ASSIGNMENT - Once the line containing "Arrhenius parameter Ea" is found in the data below, output that line and every line after it through the last, unchanged and with nothing else.

Stored items
Calculated properties

formula; space group; case; method; remark; result; lab value
Lu4Zr3O12; P-1; -; r2SCAN; -; "shear modulus 82 GPa; Young's modulus 212 GPa"; -
MoGa12; Im-3m; -; anisotropic Eliashberg theory in r2SCAN; -; superconducting temperature by anisotropic Eliashberg theory in r2SCAN, with any correction for spin-orbit coupling 0.0 K; -
BaAs2O6; P-31m; -; a model fitted to full electron-phonon transport (PBEsol, on bands fitted to HSE06's); -; best power factor with electrons, as a mean over directions, by a model fitted to full matrix elements 2.2 μW/(cm K²); -
Zn3In2F8; C2/m; -; DD-r2SCANH with spin-orbit coupling; -; excess of the least direct gap over the band gap by DD-r2SCANH 0.46 eV; -
Y2BeAlBO7; P21; -; r2SCAN; -; "density 4.44 g/cm³; energy above competing phases -1 meV/atom; cohesive energy 6.90 eV/atom"; -
TlZnGaO4; R3m; -; HSE06; -; "complexity factor of the electrons in HSE06 1; electron mass in HSE06, in the lightest direction 0.22 mₑ; electron mass in HSE06, in the heaviest direction 0.24 mₑ; assured complexity factor of the electrons in HSE06 1; assured density-of-states mass of the electrons in HSE06 0.22 mₑ; least vertical distance from the electrons' band to the next, near its edge, in HSE06, up to 5 eV 3.44 eV"; -
KMgP; P4/nmm; -; r2SCAN; -; calculated band gap 2.30 eV; -
double perovskite CaMnTi2O6; P42mc; -; r2SCAN+U; without scattering by spins; "lattice thermal conductivity along a at 300 K by the Boltzmann equation in r2SCAN+U 3.92 W/(m K); lattice thermal conductivity along b at 300 K by the Boltzmann equation in r2SCAN+U 3.92 W/(m K); lattice thermal conductivity along c at 300 K by the Boltzmann equation in r2SCAN+U 3.29 W/(m K); lattice thermal conductivity in its best direction at 300 K by the Boltzmann equation in r2SCAN+U 3.92 W/(m K); mean lattice thermal conductivity with one isotope of each element at 300 K by the Boltzmann equation in r2SCAN+U 3.73 W/(m K)"; -
Mg2TeO5; C2/c; -; HSE06; -; "calculated least direct gap 4.56 eV; calculated band gap with spin-orbit coupling 4.41 eV"; -
NiSc7Br12; R-3; temperature: 300; Boltzmann equation in the hybrid HSE06; without scattering by spins, k-mesh untested; "mean lattice thermal conductivity at 300 K by the Boltzmann equation in HSE06 0.856 W/(m K); lattice thermal conductivity in its worst direction at 300 K by the Boltzmann equation in HSE06 0.78 W/(m K); ratio of the best direction's lattice thermal conductivity to the worst's at 300 K by the Boltzmann equation in HSE06 1.28"; -
inverse perovskite Sc3InC; -; -; r2SCAN; -; volume 18.8 Å³/atom; -
Ba6Mg11F34; P-1; -; r2SCAN; -; bulk modulus 67 GPa; -
Pb2OSe; P21/m; -; r2SCAN; -; volume 26.3 Å³/atom; -
La4GeTe3; Cmmm; (010) surface; r2SCAN; -; surface energy 0.53 J/m2; -
NbVInC(10-10) surface; P63mc; -; PBEsol; -; surface energy 2.03 J/m2; -
Cu8In; I4/mmm; -; phonons alone in r2SCAN, at 300 K; -; "mean free path of electrons at 300 K in r2SCAN, with any correction for spin-orbit coupling 24.0 nm; phonon-limited resistivity at 300 K in r2SCAN, with any correction for spin-orbit coupling 3.39 μΩ cm"; -
V5SiB2; I4/mcm; -; G0W0@r2SCAN; -; "lifetime of electrons at 2 eV by G0W0 7.9 fs; inelastic mean free path of electrons at 2 eV by G0W0 1.3 nm; inelastic mean free path of electrons at 5 eV by G0W0 0.3 nm; lifetime of holes at 2 eV by G0W0 6.5 fs; inelastic mean free path of holes at 2 eV by G0W0 1.0 nm"; -
Pr4BiTe3; I4/mmm; -; r2SCAN+rVV10; 4f moments left out; magnetic moment 0.00 μB/atom; -
N2O; Pnma; -; perturbation theory for the Raman spectrum (r2SCAN, on rev-vdW-DF2's modes); -; share of the strongest Raman line in the spectrum's area 34 %; -
CdAl4As4Se; R3m; -; HSE06; -; "lattice thermal conductivity along a at 300 K by the Boltzmann equation in HSE06 21.84 W/(m K); lattice thermal conductivity along b at 300 K by the Boltzmann equation in HSE06 21.84 W/(m K); lattice thermal conductivity along c at 300 K by the Boltzmann equation in HSE06 5.91 W/(m K); free path beyond which half of the heat is carried at 300 K by the Boltzmann equation in HSE06 81.7 nm; mean lattice thermal conductivity with one isotope of each element at 300 K by the Boltzmann equation in HSE06 16.68 W/(m K); share of the heat-carrying phonons' scattering that is by four-phonon collisions at 300 K by the Boltzmann equation in HSE06 14.6 %"; -
Mn3Co20B6; Fm-3m; -; PBEsol; -; "mean spin polarisation of a current that phonons alone scatter 43 %; largest spin polarisation along any direction of a current that phonons alone scatter 43 %; size of the mean spin polarisation of a current that phonons alone scatter 43 %; phonon-limited resistivity at 300 K along the best direction 138.62 μΩ cm"; -
Ti3W2MoB4; Amm2; -; r2SCAN; -; magnetic moment 0.00 μB/atom; -
CdAlSbTe; Pmn21; gap: own, wavelength: 589, thickness: 500; r2SCAN with independent particles and HSEsol's gap, at long wavelengths; -; "long-wave refractive index by independent particles 2.944; long-wave birefringence by independent particles 0.044"; -
HoIn2; Cmmm; -; r2SCAN; -; formation energy -0.56 eV/atom; -
CaZr2Ir2; I4/mmm; spin-orbit: if heavy; the bands' velocities (r2SCAN, with PBEsol's spin-orbit correction); -; plasma energy in r2SCAN 3.38 eV; -
W3B2; P4/mbm; -; Eliashberg theory (on r2SCAN's linear response, with PBEsol's spin-orbit correction); -; "Sommerfeld coefficient γ in r2SCAN, with any correction for spin-orbit coupling 8.66 mJ/(mol K²); superconducting temperature by anisotropic Eliashberg theory in r2SCAN, with any correction for spin-orbit coupling 7.2 K; electron-phonon coupling λ 0.75; superconducting temperature by isotropic Eliashberg theory in r2SCAN, with any correction for spin-orbit coupling 7.0 K; spread of the superconducting gap over the Fermi surface in r2SCAN, with any correction for spin-orbit coupling 22 %; London penetration depth without defects in r2SCAN, with any correction for spin-orbit coupling 46 nm"; -
TmPd2Si; Pnma; -; r2SCAN; -; "width of the hyperbolic range of photon energy 0.00 eV; chroma C* 5; lightness L* 77; redness a* 0.00; yellowness b* 5; least plasma energy over polarisations 2.12 eV"; -
C40 NbSi2; -; -; r2SCAN, Reuss's bound at 300 K; -; Reuss bulk modulus at 300 K by r2SCAN 176.4 GPa; bulk modulus 191.5 GPa (single crystal, resonant ultrasound spectroscopy)
ScTe; P63/mmc; -; r2SCAN, from the optical spectrum; -; plasma energy of the free electrons 2.33 eV; -
Hf2Se3S3; Pm; -; HSE06, on the structure from r2SCAN+rVV10, of the electrons alone, at long wavelengths; -; "birefringence in HSE06 0.584; refractive index in HSE06 2.680"; -
ScRu6P4; P-6m2; wavelength: 633, thickness: 10; r2SCAN, from the optical spectrum; -; plasma energy of the free electrons 3.05 eV; -
PS2; P21; -; r2SCAN's bands fitted to HSE06's (with spin-orbit coupling); -; band gap of the bands used, in HSE06 with spin-orbit coupling 2.36 eV; -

First-principles data

With r²SCAN+U, we obtain for Li2V3SbO8 (space group R-3m, rhombohedral) an average volume per atom of 10.9 Å³ per atom. Calculations on Nb2Pd8As (space group Immm, orthorhombic) with r2SCAN meta-GGA yield an average volume per atom of 15.8 Å³ per atom. Calculations on Mg2In4Ga (space group P1, triclinic) with r2SCAN meta-GGA yield an average volume per atom of 23.1 Å³ per atom. With r2SCAN meta-GGA, we obtain for MgAg8In2 (space group C2/m, monoclinic) an average volume per atom of 18.2 Å³ per atom. Calculations on CuMg3O4 (space group Pm-3m, cubic) with r2SCAN meta-GGA yield an average volume per atom of 9.3 Å³ per atom. Calculations on TiMnIrGa (space group I-4m2, tetragonal) with r2SCAN meta-GGA yield an average volume per atom of 14.4 Å³ per atom. With r2SCAN meta-GGA, we obtain for Ba2DyOsO6 (space group Fm-3m) an average volume per atom of 14.7 Å³ per atom. Calculations on C22H26O4 (space group P-1, triclinic) with r²SCAN+rVV10 yield an average volume per atom of 8.8 Å³ per atom. Calculations on Mn2CoSn (space group Imm2) with r2SCAN meta-GGA yield an average volume per atom of 15.1 Å³ per atom. With r²SCAN+U+rVV10, we obtain for TlPuVCl6 (space group P-31c, trigonal) an average volume per atom of 29.9 Å³ per atom. Calculations on C17H14O7 (space group P-1) with r²SCAN+rVV10 yield an average volume per atom of 9.2 Å³ per atom. Calculations on Na2ScSbSe4 (space group P2/m, monoclinic) with r²SCAN+rVV10 yield an average volume per atom of 24.0 Å³ per atom. With r2SCAN meta-GGA, we obtain for BaPd4BiAs2 (space group P4/mmm, tetragonal) an average volume per atom of 22.3 Å³ per atom. Calculations on C9H10N2S (space group P-1, triclinic) with r²SCAN+rVV10 yield an average volume per atom of 9.1 Å³ per atom. In experiments on it, the volume is 9.84 Å³/atom (293 K, diffraction). Calculations on D019 Fe3Ga (space group P63/mmc, hexagonal) with r2SCAN meta-GGA yield an average volume per atom of 12.2 Å³ per atom. Measurements on Fe3Ga (Pm-3m) find a volume of 12.45 Å³/atom (diffraction). With r²SCAN+U, we obtain for MnIn2TeO8 (space group Cmmm, orthorhombic) an average volume per atom of 11.7 Å³ per atom. With r2SCAN meta-GGA, we obtain for Ba4Pd2Pt (space group I-42d, tetragonal) an average volume per atom of 33.2 Å³ per atom. Calculations on Ba4PuRu3O12 (space group R-3m) with r²SCAN+U yield an average volume per atom of 14.6 Å³ per atom. With r²SCAN+rVV10, we obtain for Cs6H2ClF3 (space group C2/m, monoclinic) an average volume per atom of 30.4 Å³ per atom. With r²SCAN+rVV10, we obtain for double perovskite cesium silver indium bromide (space group Fm-3m, cubic) an average volume per atom of 32.9 Å³ per atom. With r2SCAN meta-GGA, we obtain for MoNiP (space group Pnma) an average volume per atom of 12.2 Å³ per atom. Experimentally, MoNiP (P-62m) has a volume of 12.24 Å³/atom (diffraction). Calculations on LiV2B6 (space group P6/mmm, hexagonal) with r2SCAN meta-GGA yield an average volume per atom of 7.8 Å³ per atom. Calculations on Ti3Ir4Al (space group Pmma, orthorhombic) with r2SCAN meta-GGA yield an average volume per atom of 14.6 Å³ per atom. Calculations on Fe3Ir (space group Fm-3m) with r2SCAN meta-GGA yield an average volume per atom of 12.7 Å³ per atom. With r2SCAN meta-GGA, we obtain for Y5Mg4Ru4 (space group I4/m) an average volume per atom of 21.3 Å³ per atom. With r2SCAN meta-GGA, we obtain for Sc13Sn2 (space group P-1, triclinic) an average volume per atom of 24.2 Å³ per atom. Calculations on AmTa4O11 (space group P6322, hexagonal) with r2SCAN meta-GGA yield an average volume per atom of 13.1 Å³ per atom. With r2SCAN meta-GGA, we obtain for HfPtSi (space group F-43m) an average volume per atom of 18.6 Å³ per atom. As measured, HfPtSi (Pnma) has a volume of 15.91 Å³/atom (diffraction). Calculations on RbOsV2O8 (space group C2/m, monoclinic) with r2SCAN meta-GGA yield an average volume per atom of 16.8 Å³ per atom. With r2SCAN meta-GGA, we obtain for AgCu2GeS4 (space group I-42m) an average volume per atom of 19.3 Å³ per atom. With r2SCAN meta-GGA, we obtain for LaNiSb (space group P63mc) an average volume per atom of 23.8 Å³ per atom. With r2SCAN meta-GGA, we obtain for Ta3CrB8 (space group P6/mmm, hexagonal) an average volume per atom of 8.8 Å³ per atom.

Compound & Space group & Case & Method & Calculated E$_g$^dir [eV] \\
\hline
Na$_3$Ag$_3$Sb$_2$ & R$\bar{3}$m & -1% uniaxial strain along [0001] & r2SCAN meta-GGA & 0.851 \\
ScGaZnO$_4$ & R3m & +0.75% biaxial strain in the (0001) plane & HSE06 hybrid DFT & 4.230 \\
Computed values

Within r²SCAN, a (100)-oriented surface of orthorhombic La2Rh2CuGe3 (space group Amm2, no. 38) (LaRhGe2-terminated, with LaRhCuGe beneath and, on the other side, LaRhCuGe-terminated, with LaRhGe2 beneath) is found to have an average surface formation energy of 1.38 J/m^2 and an azimuthally averaged mean surface stress (tensile > 0) of 1.3 N/m.
The (001) surface of Sr2GdRuO6 (space group P21/c) (ending in O over 2 Sr and, on the other side, ending in 2 O over GdRu) was studied in r²SCAN, where its average surface formation energy equals 1.14 J/m^2, its offset of occupied surface levels above the VB edge equals 0.46 eV and its azimuthally averaged mean surface stress (tensile > 0) equals 0.7 N/m.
First-principles data

clean (0001) surface of β-Si3N4, C atom (in CH3; bonded to 3 H, and to Si of the surface; one of 3 alike) of reacted AlMe3 (split into Al (on N) and 3 × CH3 (on Si)), at a coverage of 0.67/nm²
functional: PBEsol ΔSCF on r²SCAN+rVV10 geometries
remark: not checked against measurements; the surface is metastable, as it has a lower form; other products may be lower
C 1s core-electron binding energy shift (ΔCEBE) relative to C attached to 3 H and Al in an isolated Al(CH3)3 molecule: -0.05 eV

CCl2 + F⁺ + 2e⁻ channel in the electron ionization of gas-phase CFCl2
functional: ωB97M-V//ωB97X-D3(BJ)
remark: not checked against measurements
thermochemical threshold at 0 K: 21.58 eV

the gas-phase dissociative ionization e⁻ + Ti(OMe)3(SMe) → Ti(OMe)2(SMe) + OCH3⁺ (rearranged) + 2 e⁻
functional: B2GP-PLYP-D3(BJ)//ωB97X-D3(BJ)
remark: not checked against measurements
thermochemical threshold at 0 K: 11.44 eV

gaseous S3, name: trisulfur
functional: ωB97X-D3(BJ)
harmonic wavenumber of normal mode 1 of 3 in order of increasing frequency: 269 1/cm
harmonic wavenumber of normal mode 2 of 3 in order of increasing frequency: 548 1/cm
harmonic wavenumber of normal mode 3 of 3 in order of increasing frequency: 736 1/cm

a-InGaO (In:Ga = 1:1), O atom (bonded to 4 In at 2.18 to 2.35 Å), quenched sample no. 1, free of defects
functional: r²SCAN
remark: such values missed their lab check; a learned potential made the glass
¹⁷O quadrupolar coupling constant C_Q: 1.78 MHz
ηQ: 0.66

Mo(110) with 3.6 Cl/nm² on the terrace, etch step *MoCl3 + *Cl → MoCl4(g) (the Mo is an adatom, and takes Cl from the terrace), 1.12 nm² slab cell
functional: rev-vdW-DF2//r²SCAN+rVV10
remark: not checked against measurements
activation barrier: 0.53 eV

H/Si0.5Ge0.5(100)-(2×1) (two H per dimer, one on each atom), reaction Ge-H* + SiMe3(NMe2) → Ge-SiMe3* + HNMe2 (SiMe3(NMe2) = (dimethylamino)trimethylsilane), 1.22 nm² periodic slab, gas held at 10 Pa
functional: transition-state theory on HSE06-D3(BJ)//r²SCAN+rVV10
remark: r2SCAN+rVV10 missed its lab check on sticking probabilities; one random arrangement of the alloy
Arrhenius parameter Ea for the rate constant from the adsorbed state at 250 °C: 0.99 eV
common logarithm of the forward reaction rate coefficient (per second, from the adsorbed state) at 250 °C: 1.4
common logarithm of the rate coefficient for the reverse process (per second) at 250 °C: 0.9
log10 of the reaction probability per surface collision at 250 °C: -10.8

gas-phase dissociation VCl3(SMe) → VCl2(SMe) + Cl
functional: B2GP-PLYP-D3(BJ)//ωB97X-D3(BJ)
remark: not checked against measurements
BDE at 0 K: 3.78 eV

MoSi2 (molybdenum disilicide) in #139, randomly distributed substitutional Ge on Si sites, 9% of Si sites, equivalent to 5.8 per 100 total lattice sites
functional: GGA-PBEsol
crystal density: 6.61 g/cc
ΔV/V0 vs. the defect-free crystal with equal site count (uncertainty ≥ 0.5 percentage points): 1.0 %

SiC (silicon carbide) in #186, substitutional As on the C site at the (4,1) stacking fault on the (0001) plane, 4H polytype, Zhdanov notation read towards the Si face, charge state +1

YOUR SOLUTION -
Arrhenius parameter Ea for the rate constant from the adsorbed state at 250 °C: 0.99 eV
common logarithm of the forward reaction rate coefficient (per second, from the adsorbed state) at 250 °C: 1.4
common logarithm of the rate coefficient for the reverse process (per second) at 250 °C: 0.9
log10 of the reaction probability per surface collision at 250 °C: -10.8

gas-phase dissociation VCl3(SMe) → VCl2(SMe) + Cl
functional: B2GP-PLYP-D3(BJ)//ωB97X-D3(BJ)
remark: not checked against measurements
BDE at 0 K: 3.78 eV

MoSi2 (molybdenum disilicide) in #139, randomly distributed substitutional Ge on Si sites, 9% of Si sites, equivalent to 5.8 per 100 total lattice sites
functional: GGA-PBEsol
crystal density: 6.61 g/cc
ΔV/V0 vs. the defect-free crystal with equal site count (uncertainty ≥ 0.5 percentage points): 1.0 %

SiC (silicon carbide) in #186, substitutional As on the C site at the (4,1) stacking fault on the (0001) plane, 4H polytype, Zhdanov notation read towards the Si face, charge state +1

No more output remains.